§ **Exercise requirements**
Retype, word for word, each line between the lines holding "Answer: calculated smallest direct gap 1.717" and "Task: estimate the DFT (PBE) result for rhombohedral", inclusive, and leave the rest of the data alone.

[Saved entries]
━━━

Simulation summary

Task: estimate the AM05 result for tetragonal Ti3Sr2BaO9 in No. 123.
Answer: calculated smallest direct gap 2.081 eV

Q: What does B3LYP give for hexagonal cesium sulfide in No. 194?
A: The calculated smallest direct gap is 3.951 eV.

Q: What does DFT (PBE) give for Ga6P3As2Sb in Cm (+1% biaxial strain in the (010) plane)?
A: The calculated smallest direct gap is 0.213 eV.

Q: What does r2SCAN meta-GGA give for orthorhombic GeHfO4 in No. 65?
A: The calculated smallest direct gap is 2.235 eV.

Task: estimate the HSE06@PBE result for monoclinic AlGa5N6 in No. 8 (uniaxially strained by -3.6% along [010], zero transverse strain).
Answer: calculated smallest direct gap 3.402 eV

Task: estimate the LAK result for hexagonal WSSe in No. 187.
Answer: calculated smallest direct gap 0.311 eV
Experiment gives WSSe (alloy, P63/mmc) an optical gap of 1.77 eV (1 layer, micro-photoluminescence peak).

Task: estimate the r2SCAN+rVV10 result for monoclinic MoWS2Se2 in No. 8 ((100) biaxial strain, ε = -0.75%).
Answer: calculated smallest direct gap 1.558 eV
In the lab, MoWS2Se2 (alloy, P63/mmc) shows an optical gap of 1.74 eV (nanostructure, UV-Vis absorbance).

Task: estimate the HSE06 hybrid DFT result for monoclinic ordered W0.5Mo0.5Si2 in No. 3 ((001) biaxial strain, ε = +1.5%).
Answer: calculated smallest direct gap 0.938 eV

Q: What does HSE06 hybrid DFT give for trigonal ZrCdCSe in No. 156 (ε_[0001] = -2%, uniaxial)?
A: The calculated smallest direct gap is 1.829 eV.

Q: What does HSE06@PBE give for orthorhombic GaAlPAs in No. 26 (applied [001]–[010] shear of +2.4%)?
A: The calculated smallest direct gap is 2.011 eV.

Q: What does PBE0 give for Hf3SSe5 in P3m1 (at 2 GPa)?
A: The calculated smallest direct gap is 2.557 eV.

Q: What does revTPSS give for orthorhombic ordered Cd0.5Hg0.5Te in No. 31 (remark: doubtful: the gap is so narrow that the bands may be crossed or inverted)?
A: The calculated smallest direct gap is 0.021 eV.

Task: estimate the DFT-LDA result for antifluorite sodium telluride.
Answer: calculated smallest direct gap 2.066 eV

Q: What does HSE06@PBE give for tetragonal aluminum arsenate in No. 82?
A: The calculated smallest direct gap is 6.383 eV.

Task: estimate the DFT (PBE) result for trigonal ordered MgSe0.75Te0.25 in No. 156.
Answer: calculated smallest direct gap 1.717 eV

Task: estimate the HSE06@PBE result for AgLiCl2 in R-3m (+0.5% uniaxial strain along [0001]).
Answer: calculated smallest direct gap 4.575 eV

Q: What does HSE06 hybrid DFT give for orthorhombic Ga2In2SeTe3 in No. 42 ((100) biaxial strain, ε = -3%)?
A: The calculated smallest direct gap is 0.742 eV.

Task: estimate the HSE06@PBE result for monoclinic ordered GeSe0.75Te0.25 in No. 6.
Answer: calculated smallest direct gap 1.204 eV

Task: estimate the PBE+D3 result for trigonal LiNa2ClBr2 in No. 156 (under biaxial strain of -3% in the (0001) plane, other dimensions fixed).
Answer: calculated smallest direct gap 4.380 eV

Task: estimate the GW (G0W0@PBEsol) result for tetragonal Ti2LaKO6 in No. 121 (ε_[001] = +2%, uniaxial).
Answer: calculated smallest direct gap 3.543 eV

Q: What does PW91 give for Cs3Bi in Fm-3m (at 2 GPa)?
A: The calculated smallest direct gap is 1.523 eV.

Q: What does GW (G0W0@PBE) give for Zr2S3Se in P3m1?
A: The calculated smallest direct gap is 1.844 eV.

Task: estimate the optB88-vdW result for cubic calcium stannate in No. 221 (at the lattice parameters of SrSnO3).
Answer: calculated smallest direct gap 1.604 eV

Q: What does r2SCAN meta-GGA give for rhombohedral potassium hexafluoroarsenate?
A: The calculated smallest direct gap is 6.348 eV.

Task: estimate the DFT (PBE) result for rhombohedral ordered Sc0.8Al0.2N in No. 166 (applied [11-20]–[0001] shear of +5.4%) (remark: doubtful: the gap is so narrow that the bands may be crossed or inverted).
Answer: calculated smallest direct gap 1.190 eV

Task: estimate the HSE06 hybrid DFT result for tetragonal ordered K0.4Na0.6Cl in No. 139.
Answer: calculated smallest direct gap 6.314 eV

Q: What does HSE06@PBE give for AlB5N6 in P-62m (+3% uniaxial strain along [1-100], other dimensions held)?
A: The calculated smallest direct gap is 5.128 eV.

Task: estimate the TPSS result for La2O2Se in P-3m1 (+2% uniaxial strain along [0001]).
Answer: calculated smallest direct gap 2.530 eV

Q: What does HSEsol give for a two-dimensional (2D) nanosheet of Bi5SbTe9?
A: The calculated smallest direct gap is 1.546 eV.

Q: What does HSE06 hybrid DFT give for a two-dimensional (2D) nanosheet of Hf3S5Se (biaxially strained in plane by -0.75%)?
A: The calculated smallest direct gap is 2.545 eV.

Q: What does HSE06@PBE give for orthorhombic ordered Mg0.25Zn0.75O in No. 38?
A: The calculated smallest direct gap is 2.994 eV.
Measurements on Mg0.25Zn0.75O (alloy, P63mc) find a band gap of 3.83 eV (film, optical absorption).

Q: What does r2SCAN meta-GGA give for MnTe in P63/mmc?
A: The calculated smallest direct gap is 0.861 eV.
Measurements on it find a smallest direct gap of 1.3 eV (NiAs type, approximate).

━━━

§ **Task answer**
Answer: calculated smallest direct gap 1.717 eV

Task: estimate the HSE06@PBE result for AgLiCl2 in R-3m (+0.5% uniaxial strain along [0001]).
Answer: calculated smallest direct gap 4.575 eV

Q: What does HSE06 hybrid DFT give for orthorhombic Ga2In2SeTe3 in No. 42 ((100) biaxial strain, ε = -3%)?
A: The calculated smallest direct gap is 0.742 eV.

Task: estimate the HSE06@PBE result for monoclinic ordered GeSe0.75Te0.25 in No. 6.
Answer: calculated smallest direct gap 1.204 eV

Task: estimate the PBE+D3 result for trigonal LiNa2ClBr2 in No. 156 (under biaxial strain of -3% in the (0001) plane, other dimensions fixed).
Answer: calculated smallest direct gap 4.380 eV

Task: estimate the GW (G0W0@PBEsol) result for tetragonal Ti2LaKO6 in No. 121 (ε_[001] = +2%, uniaxial).
Answer: calculated smallest direct gap 3.543 eV

Q: What does PW91 give for Cs3Bi in Fm-3m (at 2 GPa)?
A: The calculated smallest direct gap is 1.523 eV.

Q: What does GW (G0W0@PBE) give for Zr2S3Se in P3m1?
A: The calculated smallest direct gap is 1.844 eV.

Task: estimate the optB88-vdW result for cubic calcium stannate in No. 221 (at the lattice parameters of SrSnO3).
Answer: calculated smallest direct gap 1.604 eV

Q: What does r2SCAN meta-GGA give for rhombohedral potassium hexafluoroarsenate?
A: The calculated smallest direct gap is 6.348 eV.

Task: estimate the DFT (PBE) result for rhombohedral ordered Sc0.8Al0.2N in No. 166 (applied [11-20]–[0001] shear of +5.4%) (remark: doubtful: the gap is so narrow that the bands may be crossed or inverted).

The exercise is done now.